To pass the metrics through Prometheus pushgateway, Netdata supports the option &timestamps=no to send the metrics without timestamps.

Netdata host variables

Netdata collects various system configuration metrics, like the max number of TCP sockets supported, the max number of files allowed system-wide, various IPC sizes, etc. These metrics are not exposed to Prometheus by default.

To expose them, append variables=yes to the Netdata URL.

TYPE and HELP

To save bandwidth, and because Prometheus does not use them anyway, # TYPE and # HELP lines are suppressed. If wanted they can be re-enabled via types=yes and help=yes, e.g. /api/v1/allmetrics?format=prometheus&types=yes&help=yes

Note that if enabled, the # TYPE and # HELP lines are repeated for every occurrence of a metric, which goes against the Prometheus documentation's specification for these lines.

Names and IDs

Netdata supports names and IDs for charts and dimensions. Usually IDs are unique identifiers as read by the system and names are human friendly labels (also unique).

Most charts and metrics have the same ID and name, but in several cases they are different: disks with device-mapper, interrupts, QoS classes, statsd synthetic charts, etc.
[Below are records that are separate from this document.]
Properties predicted by machine learning for known or invented materials

When AgTa0.75Nb0.25O3/YScO3 on YScO3(001) is calculated with an ML model of a dielectric-dependent hybrid + spin-orbit coupling (remark: this method failed a lab check), the CBM of YScO3 relative to AgTa0.75Nb0.25O3 is 3.2 eV. We ran ML-r²SCAN on Zr2V4C5 in C2/m, #12 and found that its resistivity ρ at 300 K is 33 μΩ·cm. We ran ML-r²SCAN on a (10-14)-oriented surface of NbTi3 in R-3m, #166 and found that its electron work function is 3.7 eV. We ran ML-r²SCAN on YPON2 in Aem2, #39 and found that its compression modulus is 162 GPa. When a (10-2)-oriented surface of AgVMoTeO8 in P21/c, #14 (from the bulk band edges) is calculated with ML-HSE, the valence band maximum below the vacuum level is 7.8 eV. We ran ML-r²SCAN on a neutral v(O) center in AgSbO3 in R-3c, #167 (in the oxygen-rich limit) and found that its formation enthalpy is 2.7 eV. When a lanthanum(111) coating on dimolybdenum carbide (111) is calculated with ML-r²SCAN+rVV10 (remark: this method failed a lab check), the work of separation is 3.2 J/m2. When Mg7Mn6In2Co5 in P-62m, #189 is calculated with ML-r²SCAN, the compression modulus is 73 GPa. When a (110)-oriented surface of Zr5AuZn4 in P4/mmm, #123 is calculated with ML-GGA-PBEsol, the electron work function is 4.1 eV. When MgLi2HfS4 in C2/c, #15 is calculated with ML-HSEsol, the εs is 24. We ran ML-r²SCAN+rVV10 on TiAl(101) on PbF2(110) (fluorite structure) (remark: this method failed a lab check) and found that its work of separation is 1.5 J/m2. We ran ML-r²SCAN+rVV10 on Cs2LiGaBi2 in Ibam, #72 (remark: without LO-TO splitting) and found that its highest phonon wavenumber at q = 0 (without LO–TO splitting) is 265 cm⁻¹. We ran ML-r²SCAN on a-HfO2–TiO2–Ta2O5–SiO2 (57.8 mol% HfO2, 27.8 mol% TiO2, 7 mol% Ta2O5, 7.5 mol% SiO2) (remark: a learned potential made the glass) and found that its static relative permittivity εr is 19. When a-SiO2/a-HfO2 (oxide layer: 75% Pr + 25% Nd) is calculated with ML-r²SCAN (remark: a learned potential made the glass; this method failed a lab check; the HfO2 is largely crystalline), the ΔVt is -0.61 V. When a v(O) center in Ti3GeO8 in P21/c, #14 is calculated with ML-r²SCAN with HSE06 band edges (remark: further charges may be stable), the charge-state transition level (+/0) referenced to the VBM is 3.5 eV. When a (112)-oriented surface of LaIr3 in I4/mmm, #139 is calculated with ML-r²SCAN, the specific surface energy is 1.7 J/m2. When a (101)-oriented surface of ScAgN in Pnma, #62 is calculated with ML-r²SCAN+rVV10, the electron work function is 3.7 eV. When ML MoSi2N4 on a palladium(111) electrode is calculated with ML-r²SCAN+rVV10, the Wad (unrelaxed) is 0.6 J/m2. When Sr3Mg4ZrIn6O18 in P-1 is calculated with ML-r²SCAN, the εs is 15. We ran ML-r²SCAN on Mg3TeO6 in P21/c, #14 and found that its electron effective mass m* is 0.4 mₑ. We ran ML-r²SCAN on Fe5Pd4Ge in P4/mmm, #123 and found that its intraband plasma frequency is 5.3 eV. We ran ML-r²SCAN+rVV10 with HSE06 band edges on P21/m MoTe2(001) on P-6m2 InSe(0001) (remark: this method failed a lab check) and found that its φBn is 0.2 eV. When a (102)-oriented surface of Cd3BeS4 in I-42m, #121 is calculated with ML-RPBE, the DFT (RPBE) adsorption energy for C* is 4.6 eV. We ran ML-r²SCAN on Na4RhGeO6 in C2, #5 and found that its formation enthalpy is -1.7 eV per atom.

Estimates from a network trained on simulations.

| Crystal | Space group | System | Functional | Remark | Result |
|---|---|---|---|---|---|
| Cr3Ta on an amorphous Al2O3 substrate | - | - | ML-r²SCAN | a learned potential made the glass; this method failed a lab check | metal gate effective work function 3.98 eV |
| Ca2GeSiN4 | No. 82 | Ti on the Ge site (Ti_Ge) | ML-r²SCAN with HSE06 band edges | further charges may be stable | acceptor level (0/−) above E_v 4.09 eV |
Learned estimates of DFT results for real and hypothetical materials (not calculations).

[ML-r²SCAN+U] FeGaO6Sc2 in P1: band gap pressure coefficient = 0 meV/GPa
[ML-r2SCAN] InO6PZn2 in R3: κ_min = 1.57 W/m·K
[ML-r²SCAN+U] F6MnNiSr in P-31c: saturation magnetic polarisation Js = 0.424 T
[ML-r2SCAN] Cu4PdZr in F-43m: lowest plasmon energy ħω_pl = 9.7 eV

TaInZn2N4 (space group Pmn2_1), (110) slab by ML-DFT (r2SCAN) => ionization potential 5.6 eV
W14Zn3Ti7TaHf9 (space group Cmmm), (131) slab by ML-DFT (r2SCAN) => work function 4.4 eV
Cs2PtC2 (10-10)/BiNbO4 (010) interface by ML-r²SCAN+rVV10 with HSE06 band edges => valence offset (film less substrate) 2.7 eV
Cd2HgTe3 (space group Cc), absolute temperature 300 K by ML-r²SCAN+rVV10 => isotopically pure lattice thermal conductivity 0.8 W/(m K)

* BeHgGe2P4 (I-4): ML-r2SCANh ε(0) 13.0
* Si<sub>3</sub>C<sub>4</sub>Se<sub>2</sub>F<sub>24</sub> (P-1, no. 2): ML-r²SCAN (remark: without LO-TO splitting) highest-frequency Γ mode without LO–TO splitting 1396 cm-1
* Al<sub>2</sub>Sb<sub>4</sub>Te<sub>3</sub>Ru<sub>3</sub> (P1, no. 1): ML-r²SCAN ε(0) 24.1
* (001) NbTi<sub>2</sub>O<sub>5</sub> surface (P-1, no. 2), from the bulk band edges: ML-HSE06 ionisation energy 4.35 eV
* NbC(110) with a Ta(110) overlayer: ML-r2SCAN+rVV10 (remark: this method failed a lab check) W<sub>sep</sub> 5.24 J/m²
* BaSeCNCl (P2<sub>1</sub>/m, no. 11): ML-HSE06 ε<sub>inf</sub> 3.27
* (10-10) Co surface (P6<sub>3</sub>/mmc, no. 194): ML-r²SCAN E<sub>surf</sub> 2.36 J/m²
* SnFeF<sub>4</sub> (P2<sub>1</sub>/c, no. 14): ML-HSE06 ε<sub>inf</sub> 2.92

Within ML-r²SCAN, Rb6PuSb2O5F12 (space group Pbcm) is found to have a formation energy of -2.75 eV/atom.
Within ML-HSE, interstitial F in K2Co2F7 (space group Ama2) (remark: further charges may be stable) is found to have a transition level ε(+/0) measured from the VBM of 0.58 eV.
PtGeSe(010) (Pca21) with a Ni3Sn4(100) (C2/m) overlayer was studied in ML-r²SCAN+rVV10 (remark: this method failed a lab check), where its separation work equals 1.83 J m⁻².
The (101) surface of MgCoNi2C (space group P4/mmm) was studied in ML-BEEF-vdW, on RPBE's structures, where its energy of adsorption E_ad of hydrogen at the BEEF-vdW level equals -0.56 eV.
SrLaCuGaO5 (space group Cm) was studied in ML-r²SCAN, where its CBM effective mass equals 1.15 m_0.
Within an ML model of the study of adsorption in HSE06 (starting from r²SCAN's structures), the (101) surface of Sr2Ti9Pb3O23 (space group P4/mmm) is found to have an energy of fluorine adsorption with the Heyd–Scuseria–Ernzerhof (HSE06) functional of 0.64 eV.
Re2C (space group Pbcn) was studied in ML-GGA-PBEsol, where its bulk modulus K equals 367 GPa.
ZrGe on InGaP2(001) was studied in ML-r²SCAN, where its interfacial energy equals 0.13 J m⁻².
Within ML-r²SCAN+rVV10 with HSE06 band edges, the N_Se defect in SnSeS (space group P3m1) (remark: further charges may be stable) is found to have a transition level ε(0/-) measured from the VBM of 0.92 eV.
Within ML-r²SCAN+U, with HSE06's ε∞, Fe2MoOsO6 (space group P-4m2) is found to have an ε_s of 21.0.
Within ML-r²SCAN, the (100) surface of Sc4GaS3 (space group I4/mmm) is found to have a work function of 3.40 eV.
Cu2Si2Cd (space group P4/mbm) was studied in ML-r²SCAN, where its bulk modulus K equals 108 GPa.
melt-quenched amorphous Co48Fe42Zr10 was studied in ML-r²SCAN (remark: a learned potential made the glass), where its formation energy relative to the pure elements equals 0.02 eV/atom.
the crystalline Nb3MoN4/a-ZrO2 interface, with 2 interfacial O atoms per nm² was studied in ML-r²SCAN (remark: a learned potential made the glass), where its ideal work of separation with unrelaxed surfaces equals 3.84 J m⁻².
Rb3Pu3UAs4S38 (space group I-4m2) was studied in ML-HSE, where its optical dielectric constant equals 4.59.
Cs10SnGe3MoS16 (space group R3) was studied in ML-HSE, where its predicted bandgap equals 2.16 eV.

{"formula": "Rb₂SnO₃", "sg": "Pnma", "xc": "ML-r2SCAN", "remark": "without LO-TO splitting", "top zone-centre optical mode [cm⁻¹]": 696}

{"compound": "Ra3Ga3TaSi2O14", "space_group": "P321, trigonal", "method": "ML-DFT-r2SCAN", "α_e": 2.7}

Output of a DFT surrogate for possibly hypothetical materials

Calculations on monoclinic zirconium tantalum sulfide ZrTaS4 [P2/m] with ML-r²SCAN+rVV10 yield a heat of formation of -1.48 eV atom⁻¹. Calculations on NaAl2Bi2NO5 [P321] with ML-r²SCAN yield a CBM effective mass of 0.60 m_0.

Estimates, from a fitted model

Columns: ML-estimated band gap [eV]; ML-estimated atomic volume [Å³]; ML-estimated energy of formation [eV/atom]; ML-estimated melting point [K]
CsLi₀.₅W₁.₅O₆, 3.8 16.11 -2.25 1024
CsSmTe2, 2.2 40.1 -1.62 1565
Sr₀.₂Mg₀.₈Al₂Te₄, 2.2 31.1 -0.80 1207
Li₄CdSi₂S₇, 3.8 19.95 -1.20 1153
K₂CoAg₂S₄, 1.5 23.6 -0.69 962
Sm2Mn2GeO8, 2.0 12.29 -2.80 1804
Sr2VCuO6, 1.5 12.40 -2.48 1579
AgIn3As2Se1.6S0.4, 0.53 27.0 -0.39 1185
Sm₀.₇₅Ho₁.₂₅Se₃, 1.5 25.4 -2.12 1814
V₁.₉Zn₀.₁O₃, 0.57 10.04 -2.53 1982
BaSr₄Fe₂O₈ (space group I4/mmm, No. 139), 2.1 14.87 -2.69 1895
Ti₀.₉₇₄₄Ge₀.₀₄₀₆S₂, 0.75 19.24 -1.41 1408
O₀.₀₃Mn₁₀.₉₇Si₁₉, 0.64 12.12 -0.30 1531
KLuTeS3F2, 2.2 22.8 -1.89 940
TeClF, 2.6 24.0 -1.10 488
BiI₀.₈₂Br₀.₁₈, 0.20 38.3 -0.35 627
Ag₁.₉₃Zn₀.₉₄₀₈Hg₀.₀₃₉₂Si₁.₀₃Se₄ (space group Pc, No. 7), 2.3 23.7 -0.47 1109
Cd₃AsSe₄N, 1.5 24.1 -0.33 960
Ca₀.₁₆Cd₁.₈₄NF, 2.5 14.99 -0.94 1298
KCa₄(BiO₃)₃ (space group P2/c, No. 13), 3.2 16.75 -2.24 1405
MnCd₀.₉Hg₀.₁Te₂, 1.9 32.2 -0.48 1185
BBi, 0.75 20.4 0.45 1041
InHgTe4Ga, 1.2 32.5 -0.37 969
Ga₀.₈₅Cd₀.₅₅Sb₀.₄₅Te₀.₁₅, 0.60 25.9 -0.20 759
NiCdSe₂ (space group P3̄m1, No. 164), 0.64 20.0 -0.47 1141
Yb₂ZnS₄ (space group Fd3̄m, No. 227), 2.4 22.7 -1.79 1750
Cu₄As₂Cl₃ (space group Pa3̄, No. 205), 2.0 19.22 -0.47 759
Ce₅S₇N₅.₆₃Cl₀.₇O₄, 2.4 18.45 -1.75 1327
In0.7Ga0.3P, 1.7 23.8 -0.40 1302
Mn₀.₂₆Hg₀.₇₄S, 1.5 23.8 -0.45 1057
Ru₀.₉₄In₀.₀₆Se₁.₉₆, 0.8 17.79 -0.56 1650
Sr3Se3BrO8, 4.3 16.81 -2.08 1206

Formula	Space group	Case	Theory	Result
SiP	R3m	temperature: 300 K	ML-r²SCAN+rVV10	phonon thermal conductivity of the isotopically pure crystal 85 W m-1 K-1
RaMo₃O₁₀	P2₁/c	temperature: 300 K	ML-r²SCAN+rVV10	phonon thermal conductivity of the isotopically pure crystal 1.6 W m-1 K-1
Cu₂Ga₃AsSe₂S₂	I4̄m2	-	ML-r2SCAN	r2SCAN-BTE orientationally averaged lattice thermal conductivity at 300 K in the isotopically pure limit 9 W m-1 K-1
Sr3Ir2H12	P-3m1	at 300 K	ML-r2SCAN	phonon thermal conductivity of the isotopically pure crystal 4 W m-1 K-1
OsSbTe	P2₁/c	temperature: 300 K	ML-r2SCAN	phonon thermal conductivity of the isotopically pure crystal 23 W m-1 K-1
Li4Ag28S7OF24	P2/c	at 300 K	ML-r2SCAN	phonon thermal conductivity of the isotopically pure crystal 0.5 W m-1 K-1
ScAsS₃	R3̄	temperature: 300	ML-r2SCAN	r2SCAN-BTE orientationally averaged lattice thermal conductivity at 300 K in the isotopically pure limit 4 W m-1 K-1
Cs4VIn7Te11	P-6m2	at 300 K	ML-r2SCAN	phonon thermal conductivity of the isotopically pure crystal 0.5 W m-1 K-1
KNaCaSnS₄	Cc	-	ML-r2SCAN	r2SCAN-BTE orientationally averaged lattice thermal conductivity at 300 K in the isotopically pure limit 0.9 W m-1 K-1
Mg2YFe3O8	C2/c	at 300 K	ML-r²SCAN+U	phonon thermal conductivity of the isotopically pure crystal 12 W m-1 K-1
Sr₃Ga₂Bi₁₀P₂S₁₈	P1̄	-	ML-r2SCAN	r2SCAN-BTE orientationally averaged lattice thermal conductivity at 300 K in the isotopically pure limit 0.6 W m-1 K-1
PdP₂	P2₁/c	-	ML-r2SCAN	r2SCAN-BTE orientationally averaged lattice thermal conductivity at 300 K in the isotopically pure limit 42 W m-1 K-1
MgZnNiTi₃O₉	P3	temperature: 300 K	ML-r²SCAN+U	phonon thermal conductivity of the isotopically pure crystal 6 W m-1 K-1
Fr₃InSe₃	P2₁/c	temperature: 300 K	ML-r²SCAN+rVV10	phonon thermal conductivity of the isotopically pure crystal 0.25 W m-1 K-1
Rb₃FeO₃	C2/m	temperature: 300 K	ML-r2SCAN	phonon thermal conductivity of the isotopically pure crystal 1.0 W m-1 K-1
LaHfIrO₆	P3̄1c	temperature: 300 K	ML-r2SCAN	phonon thermal conductivity of the isotopically pure crystal 3 W m-1 K-1
Mg₂HfO₄	C2/m	temperature: 300 K	ML-r2SCAN	phonon thermal conductivity of the isotopically pure crystal 14 W m-1 K-1
BaCr4S7	P21/c	-	ML-r2SCAN	r2SCAN-BTE orientationally averaged lattice thermal conductivity at 300 K in the isotopically pure limit 1.6 W m-1 K-1
B₂AsN	P4̄m2	temperature: 300 K	ML-r2SCAN	phonon thermal conductivity of the isotopically pure crystal 244 W m-1 K-1
BeAs2	P21/c	at 300 K	ML-r²SCAN+rVV10	phonon thermal conductivity of the isotopically pure crystal 44 W m-1 K-1
Y₂Rh₄O₉	P321	temperature: 300	ML-r2SCAN	r2SCAN-BTE orientationally averaged lattice thermal conductivity at 300 K in the isotopically pure limit 6 W m-1 K-1
KCd4Ga5S12	P312	at 300 K	ML-r²SCAN+rVV10	phonon thermal conductivity of the isotopically pure crystal 1.8 W m-1 K-1
KYPaPO₇	C2	temperature: 300 K	ML-r2SCAN	phonon thermal conductivity of the isotopically pure crystal 2.0 W m-1 K-1
MgSc₂S₄	P1̄	temperature: 300 K	ML-r2SCAN	phonon thermal conductivity of the isotopically pure crystal 6 W m-1 K-1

{"formula": "In2MgSrO5", "sg": "P2_1/m", "xc": "ML-r2SCAN", "remark": "without LO-TO splitting", "ω_max(Γ) [cm⁻¹]": 644}
{"formula": "ZrTiCo4O4", "sg": "I4/mmm", "xc": "ML-r2SCAN", "remark": "without LO-TO splitting", "ω_max(Γ) [cm⁻¹]": 653}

The default is controlled in exporting.conf:

[prometheus:exporter]
	send names instead of ids = yes | no

You can overwrite it from Prometheus, by appending to the URL:

  • &names=no to get IDs (the old behaviour)
  • &names=yes to get names

Filtering metrics sent to Prometheus

Netdata can filter the metrics it sends to Prometheus with this setting:

[prometheus:exporter]
	send charts matching = *

This settings accepts a space separated list of simple patterns to match the charts to be sent to Prometheus. Each pattern can use * as wildcard, any number of times (e.g *a*b*c* is valid). Patterns starting with ! give a negative match (e.g !*.bad users.* groups.* will send all the users and groups except bad user and bad group). The order is important: the first match (positive or negative) left to right, is used.

Changing the prefix of Netdata metrics

Netdata sends all metrics prefixed with netdata_. You can change this in netdata.conf, like this:

[prometheus:exporter]
	prefix = netdata

It can also be changed from the URL, by appending &prefix=netdata.

Metric Units

The default source average adds the unit of measurement to the name of each metric (e.g. _KiB_persec). To hide the units and get the same metric names as with the other sources, append to the URL &hideunits=yes.

The units were standardized in v1.12, with the effect of changing the metric names. To get the metric names as they were before v1.12, append to the URL &oldunits=yes

Accuracy of average and sum data sources

When the data source is set to average or sum, Netdata remembers the last access of each client accessing Prometheus metrics and uses this last access time to respond with the average or sum of all the entries in the database since that. This means that Prometheus servers are not losing data when they access Netdata with data source = average or sum.

To uniquely identify each Prometheus server, Netdata uses the IP of the client accessing the metrics. If however the IP is not good enough for identifying a single Prometheus server (e.g. when Prometheus servers are accessing Netdata through a web proxy, or when multiple Prometheus servers are NATed to a single IP), each Prometheus may append &server=NAME to the URL. This NAME is used by Netdata to uniquely identify each Prometheus server and keep track of its last access time.